Future of immigration policy uncertain
Following his late August meeting with Mexican President Enrique Peña Nieto, Republican presidential nominee Donald Trump delivered a speech to a crowd of supporters in Phoenix, Arizona, Aug. 31.
The main focus? His plan to detain and deport undocumented immigrants and drastically reform the immigration policies of the United States.
Trump spoke against amnesty for undocumented immigrants, a policy promoted by President Barack Obama and Democratic Party nominee Hillary Clinton.
“On day one, we will begin working on an impenetrable physical wall on the southern border,” said Trump in his speech.
One thing is clear: Trump is not budging from the immigration platform he promised at the beginning of his campaign.
According to his official campaign website, Trump’s proposed immigration policy is to build a 2,000-mile-long wall across the U.S.-Mexican border, detain undocumented immigrants crossing the border and end birthright citizenship. If implemented, Trump’s policy could mean the end of the Deferred Action for Childhood Arrivals and Deferred Action for Parents of Americans and Lawful Permanent Residents programs.
The DACA and DAPA programs offer temporary permission for undocumented immigrants to remain the U.S. under certain conditions.
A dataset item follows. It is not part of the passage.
First-principles data

LAK + Boltzmann transport predicts that fcc Al(100) slab with one F adsorbate atom per surface supercell (lateral cell area of 128 Å²) (remark: the same calculation in r2SCAN missed its lab check) has a degree of diffuse electron scattering, 1 - p (0 when purely specular) of 0.170, a one surface's contribution to (ρ − ρ0)d in a thick film of 1.97 μΩ cm nm, a diffuse scattering cross section per defect of 13.0 Å² and an added resistivity × thickness versus the clean surface, scaled to one defect per nm² of 1.50 μΩ cm nm.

“It would be feasible for him to end these programs,” said Sarah Pierce, an associate policy analyst at the Migration Policy Institute, to The Guilfordian in a phone interview.
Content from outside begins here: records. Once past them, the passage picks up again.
Calculated properties

* Gd-Hg-Cd compound GdHgCd2 [Cmcm]: r²SCAN density 10.23 g cm⁻³, formation energy ΔE_cp relative to the most competing phases 6 meV/atom, cohesion energy 2.02 eV atom⁻¹, DOS at E_F 0.48 per eV per atom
DFT results

At the r²SCAN level, Cu2AgSb (P4/mmm) shows a bulk modulus of 107 GPa.

At the MACE-MPA-0 (machine-learned potential) level, Zr3Sn (P63/mmc) (remark: doubtful: the cell is unstable against strain in DFT) shows a bulk modulus of 114 GPa.

According to MACE-MPA-0 (machine-learned potential), ordered NbV3Si0.5Ge1.5 (C2) has a bulk modulus of 166 GPa.

According to r²SCAN, TiFe2In (P4/mmm) (remark: doubtful) has a bulk modulus of 104 GPa.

{"formula": "NbWMo", "sg": "P3m1", "case": "at 6 GPa", "xc": "r2SCAN meta-GGA", "electronic DOS in a window of about ±0.2 eV centered on the Fermi energy [states/eV per atom]": 0.455, "mean magnitude of the group velocity on the Fermi surface [10⁵ m/s]": 8.233}
{"formula": "W4MoN5", "sg": "P-6m2", "xc": "DFT-LDA", "remark": "doubtful", "electronic DOS in a window of about ±0.2 eV centered on the Fermi energy [states/eV per atom]": 0.557}
{"formula": "Zr₂AgC", "sg": "No. 194", "case": "-1% (0001) biaxial strain", "xc": "DFT-LDA", "electronic DOS in a window of about ±0.2 eV centered on the Fermi energy [states/eV per atom]": 0.759}
{"formula": "HfZrN2", "sg": "C2/m", "case": "+1.6% biaxial strain in the (010) plane", "xc": "DFT (PBEsol)", "electronic DOS in a window of about ±0.2 eV centered on the Fermi energy [states/eV per atom]": 0.313, "strain energy [meV/atom]": 9.578, "average in-plane normal stress (+ tensile, − compressive) [GPa]": 8.267}
{"formula": "TiS₂", "sg": "No. 164", "xc": "DFT-LDA", "electronic DOS in a window of about ±0.2 eV centered on the Fermi energy [states/eV per atom]": 0.211, "mean magnitude of the group velocity on the Fermi surface [10⁵ m/s]": 3.944}
{"formula": "Ti₂V₂Si₃Ge", "sg": "No. 25", "case": "[001] axis strained uniaxially by +1.5%", "xc": "DFT (PBEsol)", "electronic DOS in a window of about ±0.2 eV centered on the Fermi energy [states/eV per atom]": 0.660, "strain energy [meV/atom]": 1.613, "axial stress under uniaxial loading (tensile positive) [GPa]": 2.336}
{"formula": "HfAs", "sg": "No. 225", "xc": "DFT (PBE)", "electronic DOS in a window of about ±0.2 eV centered on the Fermi energy [states/eV per atom]": 0.469, "mean magnitude of the group velocity on the Fermi surface [10⁵ m/s]": 8.123, "G_VRH [GPa]": 59.67, "Hill Young's modulus EH [GPa]": 154.7, "second-order elastic constant C11 [GPa]": 315.0, "second-order elastic constant C12 [GPa]": 32.64}
{"formula": "ordered Mo₀.₅W₀.₅N", "sg": "No. 187", "case": "+1.6% (101̄0) biaxial strain", "xc": "DFT (PBEsol)", "electronic DOS in a window of about ±0.2 eV centered on the Fermi energy [states/eV per atom]": 0.548, "strain energy [meV/atom]": 12.20, "average in-plane normal stress (+ tensile, − compressive) [GPa]": 11.99}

Since these reforms were created by executive action under Obama, Trump could easily issue his own executive action to reverse them. Clinton, unlike Trump, favors the DACA and DAPA programs and plans on expanding them as well as encouraging naturalization and the integration of immigrant families into the U.S.
Clinton’s immigration policies focus on stimulating immigration, rather than stemming its flow.
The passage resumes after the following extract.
Simulation summary

[r2SCAN] low-density amorphous structure of InGaZnO4 at 4.75 grams per cubic centimetre, O atom (neighbours Ga at 1.84 Å (which has 4 O), In at 2.10 Å (4 O), In at 2.15 Å (6 O); 2.65 Å from the defect) at an O vacancy (charge 0; the missing O was bonded to 1 In, 1 Ga and 2 Zn; nearest metals Zn at 2.1 Å, Ga at 2.2 Å, In at 2.3 Å, Zn at 2.4 Å and Zn at 3.0 Å) (remark: such values missed their lab check; a learned potential made the glass): ¹⁷O NMR quadrupolar coupling parameter C_Q = 4.92 MHz, quadrupolar asymmetry parameter ηQ = 0.28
DFT results

With r2SCAN+rVV10, we obtain for a vacuum-separated HfO2 (101) slab containing 6 cation planes and constructed from the tetragonal structure (space group P42/nmc) (Al in the cation layer nearest the surface, 2 Al-for-Hf substitution and 1 missing O per 45 Å² cell, nothing adsorbed, axes of the 3.6 × 3.6 × 5.2 Å cell) (remark: not checked against measurements; the doped film is only metastable) a reaction energy for Al doping from corundum with monoclinic HfO2 as the by-product of 0.507 eV per Al and a vacuum-level offset of the doped film minus that of the undoped film (dopant-side face relative to the opposite face) of 0.13 eV.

“There are much more liberal positions that she could’ve taken but she didn’t,” said Kyle Dell, associate professor of Political Science.
He characterized Clinton as fairly middle of the road on immigration.
During the 2016 election season, the issue of immigration has been one of the most contentious. However, according to Dell, the debate over immigration has carried a similar weight in past elections, citing the Democratic primary of 2008 between Obama and Clinton as an example of a heated debate on the topic.
Dell does, however, acknowledge two key reasons that immigration reform appears to be getting more attention in this year’s election.
“(The Great Recession) created an association between a struggling economy and regressive views on immigration,” said Dell.
He also attributes the use of 24/7 media outlets by Trump and his ability to create controversy to the constant broadcast of his viewpoint.
Trump’s aptitude with the media has yielded immense support from the far right, especially those who feel disenchanted with the current political system.
According to Pierce, the deportation programs and wall between Mexico and America proposed by Trump would be economically devastating.
According to the Washington Post, Trump’s wall would cost approximately $25 billion. Comparatively, the Secure Fence Act of 2006, which fenced only a third of the Mexican-American border, cost $2.4 billion dollars.
The programs that Clinton supports have their drawbacks as well. According to Jose Oliva, a senior and member of Hispanos Unidos de Guilford, the DACA program only focuses on stopping deportation but does not address college tuition issues for DACA students, rendering it difficult for them to attend college.
The DAPA program has not yet been initiated due to federal lawsuit. A 4-4 vote in the Supreme Court, following the death of Associate Justice Antonin Scalia, complicates things.
It is unclear how effective the program itself would be.
“In the end I do not know if Clinton would have the skills necessary to make things different,” said Dell. “We’ve been unable to do that for really the last 30 years.”
Similar sentiments were echoed around campus.
“I do think Hillary will win the election but I think that Congress will do everything in its power to make sure her legislation is never passed,” said senior Kelsey Lindeman.
There is doubt about how effective any immigration will be.
“I think we will definitely see change,” said junior Jessica Kellam. “But I don’t think it will be nearly as comprehensive as either (candidate) says.”